Perhaps unbeknownst to most baseball fans, Parker also rounded out the last few weeks of his magnificent 19-year journey as a professional ball player in Toronto. At 40 years old, having spent a dismal five months with the Angels, Parker was a shadow of his former self. The Angels released him in September and the Jays signed him seven days later, wrapping his final season slashing a better-than-respectable .333/.400/.444 for a 130 OPS+ over 40 plate appearances in Toronto. Unfortunately, as he was signed in September, Parker was not allowed to join the Blue Jays’ playoff roster for their drubbing at the hands of Rickey Henderson and the Oakland Athletics in the ALCS.

 

Parker had an excellent, though at times complicated, career.

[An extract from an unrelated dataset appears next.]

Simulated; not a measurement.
{"material": "amorphous Si₆₆Al₂₉Sr₅ oxynitride with 10% N", "family": "silicate, aluminate and oxynitride glasses", "design": {"Al": 29, "Mg": 0, "Sr": 5, "La": 0, "Y": 0, "Sc": 0, "Ta": 0, "Ti": 0, "nitrogen": 10}, "nominal_atomic_percent": {"Si": 24.27, "Al": 10.66, "Sr": 1.84, "O": 56.9, "N": 6.32}, "method": "One small cell of this glass, which a learned potential quenched from the melt. r²SCAN in the DFT code relaxed the atoms without spin, in a cell whose volume the potential had set, and HSE06 was run on the result. A gap lies between a cell's highest filled and lowest empty levels at Γ, so tail and defect states count. The formation energy is from the elements' crystals and O₂ and N₂ molecules, with no correction. The quench is many orders of magnitude faster than any real melt's, and the glass has no hydrogen or pores, so a deposited film may be denser or lighter. This composition may crystallise, unmix or lose nitrogen when it is really melted.", "check_against_measurements": "None of these values has been checked against measurements.", "atoms_in_the_cell": {"Al": 9, "N": 5, "O": 45, "Si": 19, "Sr": 1}, "shows_crystalline_order": false, "formation_energy_ev_per_atom": -2.74, "r2scan_gap_ev": 3.796, "hse06_gap_ev": 4.744, "relaxation": {"converged": true, "steps": 5, "energy_change_ev": -0.067, "largest_force_left_ev_per_angstrom": 0.064}, "structure_from_the_learned_potential": {"cubic_cell_side_angstrom": 10.229, "positions_angstrom": {"Al": [[8.497, 5.926, 9.742], [2.558, 0.647, 9.056], [3.355, 8.456, 7.429], [10.189, 3.936, 5.428], [3.622, 4.427, 9.774], [2.963, 2.922, 6.773], [1.454, 0.425, 1.894], [7.775, 8.804, 0.55], [3.873, 5.54, 6.692]], "N": [[9.667, 1.804, 8.972], [7.844, 4.198, 9.357], [10.075, 8.01, 6.18], [4.955, 9.171, 6.292], [5.638, 5.451, 3.995]], "O": [[6.275, 2.146, 0.183], [3.55, 4.06, 2.899], [5.372, 0.07, 3.773], [3.486, 4.354, 7.977], [3.234, 2.994, 0.445], [3.885, 8.211, 3.834], [6.311, 9.714, 0.358], [1.272, 2.771, 5.953], [9.704, 10.046, 4.183], [9.828, 0.828, 1.714], [6.103, 0.649, 8.222], [9.462, 3.272, 7.081], [9.109, 6.479, 8.218], [7.982, 6.204, 3.113], [5.338, 4.677, 0.138], [7.477, 7.094, 0.289], [4.688, 7.937, 8.516], [7.504, 4.03, 1.72], [2.404, 1.642, 2.599], [2.625, 6.955, 6.632], [6.593, 1.117, 5.746], [1.801, 9.077, 2.431], [6.454, 7.934, 4.332], [7.985, 6.229, 5.72], [1.328, 0.461, 0.115], [5.497, 2.714, 3.963], [9.406, 4.103, 3.817], [3.767, 4.17, 5.527], [4.143, 1.62, 6.665], [9.114, 9.496, 9.889], [1.153, 3.732, 1.729], [1.824, 9.445, 5.096], [1.936, 2.017, 8.082], [2.295, 5.519, 0.172], [8.17, 9.068, 2.238], [0.237, 4.324, 9.355], [5.373, 6.415, 6.648], [2.252, 9.53, 8.045], [1.562, 7.077, 4.216], [7.693, 1.272, 3.322], [0.005, 0.533, 6.623], [9.659, 5.478, 1.202], [0.633, 5.393, 5.99], [7.351, 8.174, 7.301], [4.077, 0.668, 9.834]], "Si": [[8.69, 4.852, 2.547], [2.269, 8.48, 3.824], [2.658, 3.08, 1.946], [6.306, 1.356, 4.157], [5.668, 0.722, 9.814], [0.424, 1.933, 7.325], [6.691, 3.71, 0.278], [8.778, 0.142, 2.892], [0.226, 9.586, 5.562], [0.88, 4.806, 0.549], [9.902, 0.617, 10.14], [5.412, 0.664, 6.781], [9.203, 3.418, 8.774], [5.179, 8.897, 4.554], [1.117, 6.87, 5.781], [5.766, 7.852, 7.298], [4.681, 4.122, 4.094], [6.967, 6.345, 4.428], [8.649, 7.214, 6.876]], "Sr": [[5.473, 6.664, 1.697]]}}, "structure_relaxed_by_dft": {"cubic_cell_side_angstrom": 10.229, "positions_angstrom": {"Al": [[8.486, 5.929, 9.731], [2.568, 0.653, 9.056], [3.362, 8.479, 7.44], [10.207, 3.947, 5.413], [3.617, 4.42, 9.771], [2.966, 2.911, 6.757], [1.455, 0.414, 1.891], [7.78, 8.808, 0.541], [3.877, 5.541, 6.685]], "N": [[9.677, 1.805, 8.985], [7.843, 4.201, 9.368], [10.066, 8.009, 6.166], [4.955, 9.18, 6.302], [5.643, 5.425, 3.976]], "O": [[6.274, 2.147, 0.193], [3.558, 4.045, 2.88], [5.387, 0.054, 3.765], [3.485, 4.356, 7.97], [3.226, 2.99, 0.429], [3.87, 8.224, 3.877], [6.311, 9.707, 0.353], [1.266, 2.751, 5.923], [9.682, 10.04, 4.186], [9.836, 0.814, 1.717], [6.119, 0.649, 8.23], [9.498, 3.274, 7.095], [9.108, 6.471, 8.206], [7.988, 6.221, 3.125], [5.329, 4.682, 0.153], [7.48, 7.101, 0.269], [4.701, 7.965, 8.516], [7.481, 4.058, 1.738], [2.417, 1.624, 2.595], [2.63, 6.975, 6.636], [6.611, 1.107, 5.746], [1.798, 9.061, 2.432], [6.443, 7.923, 4.352], [7.976, 6.217, 5.722], [1.328, 0.447, 0.112], [5.476, 2.686, 3.971], [9.411, 4.111, 3.806], [3.76, 4.168, 5.517], [4.154, 1.621, 6.669], [9.116, 9.498, 9.886], [1.157, 3.721, 1.732], [1.802, 9.459, 5.096], [1.93, 2.022, 8.065], [2.301, 5.515, 0.19], [8.157, 9.082, 2.23], [0.248, 4.333, 9.362], [5.367, 6.429, 6.638], [2.253, 9.548, 8.038], [1.567, 7.073, 4.218], [7.69, 1.287, 3.316], [10.207, 0.547, 6.627], [9.661, 5.472, 1.204], [0.648, 5.398, 5.999], [7.349, 8.158, 7.308], [4.082, 0.655, 9.831]], "Si": [[8.682, 4.87, 2.551], [2.257, 8.493, 3.838], [2.661, 3.062, 1.932], [6.309, 1.342, 4.162], [5.673, 0.722, 9.814], [0.42, 1.942, 7.323], [6.684, 3.712, 0.291], [8.765, 0.143, 2.892], [0.213, 9.598, 5.564], [0.885, 4.801, 0.56], [9.907, 0.607, 10.145], [5.43, 0.671, 6.786], [9.208, 3.417, 8.791], [5.177, 8.901, 4.571], [1.123, 6.878, 5.784], [5.762, 7.861, 7.293], [4.677, 4.105, 4.081], [6.955, 6.335, 4.429], [8.644, 7.209, 6.868]], "Sr": [[5.482, 6.669, 1.673]]}}, "run_times": ["a learned potential's quench at 7 K/ps in LAMMPS, 4 melts to a run, 4 runs (399 to 400 atoms): 3,951 to 4,162 s each on 4 vCPUs (AMD EPYC).", "a learned potential's quench of 6 small cells in LAMMPS (79 atoms): 307 s on 4 vCPUs (AMD EPYC).", "r²SCAN relaxation, 6 runs (79 to 82 atoms): 16 to 73 s each on 16 vCPUs (AMD EPYC, Intel Xeon).", "r²SCAN single point, 6 runs (79 to 82 atoms): 6 to 20 s each on 16 vCPUs (AMD EPYC, Intel Xeon).", "HSE06 single point, 6 runs (79 to 82 atoms): 14 to 29 s each on 16 vCPUs (AMD EPYC)."]}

He amassed 339 home runs and 2,712 hits, with a 121 career OPS+ and a .290 career batting average. From his rookie year in 1973 through the Pirates World Series championship in 1979, he was clearly one of the best baseball players on the planet. However, after he negotiated with the Pirates for, at the time, the most lucrative contract in baseball history, injuries and dips in production through the early 1980s made him a target of Pirates fans’ vitriol. The hard feelings manifested in a 1980 incident in which a Pirates fan threw a 9-volt battery at him. (An admission to using cocaine through the late 70s/early 80s at the Pittsburgh drug trials later in the decade further exacerbated his strained relationship with the Pirates faithful). Parker was picked up in free agency by the Reds before the 1984 season, and he thrived in Cincinnati. He registered two of his best seasons in 1985 and 1986, regaining his status as an All-Star. He was then traded to the Athletics before the 1988 season, where he played two good seasons, mostly as a designated hitter. Parker signed as a free agent with Milwaukee for the 1990 season, posting excellent numbers, and representing the Brewers at that year’s All-Star Game. In the off-season, he was dealt to the Angels for Dante Bichette, and finished 1991 with Toronto.

 

Throughout their history, the Blue Jays have enjoyed short stints from some of the game’s most outstanding players; Rickey Henderson, Dave Winfield, and Jack Morris’s stops in Toronto are well-remembered and well-celebrated. Dave Parker’s brief but successful tenure with the Blue Jays is neither widely remembered nor celebrated, but for one month in 1991, Jays fans got to root for one of baseball’s very best.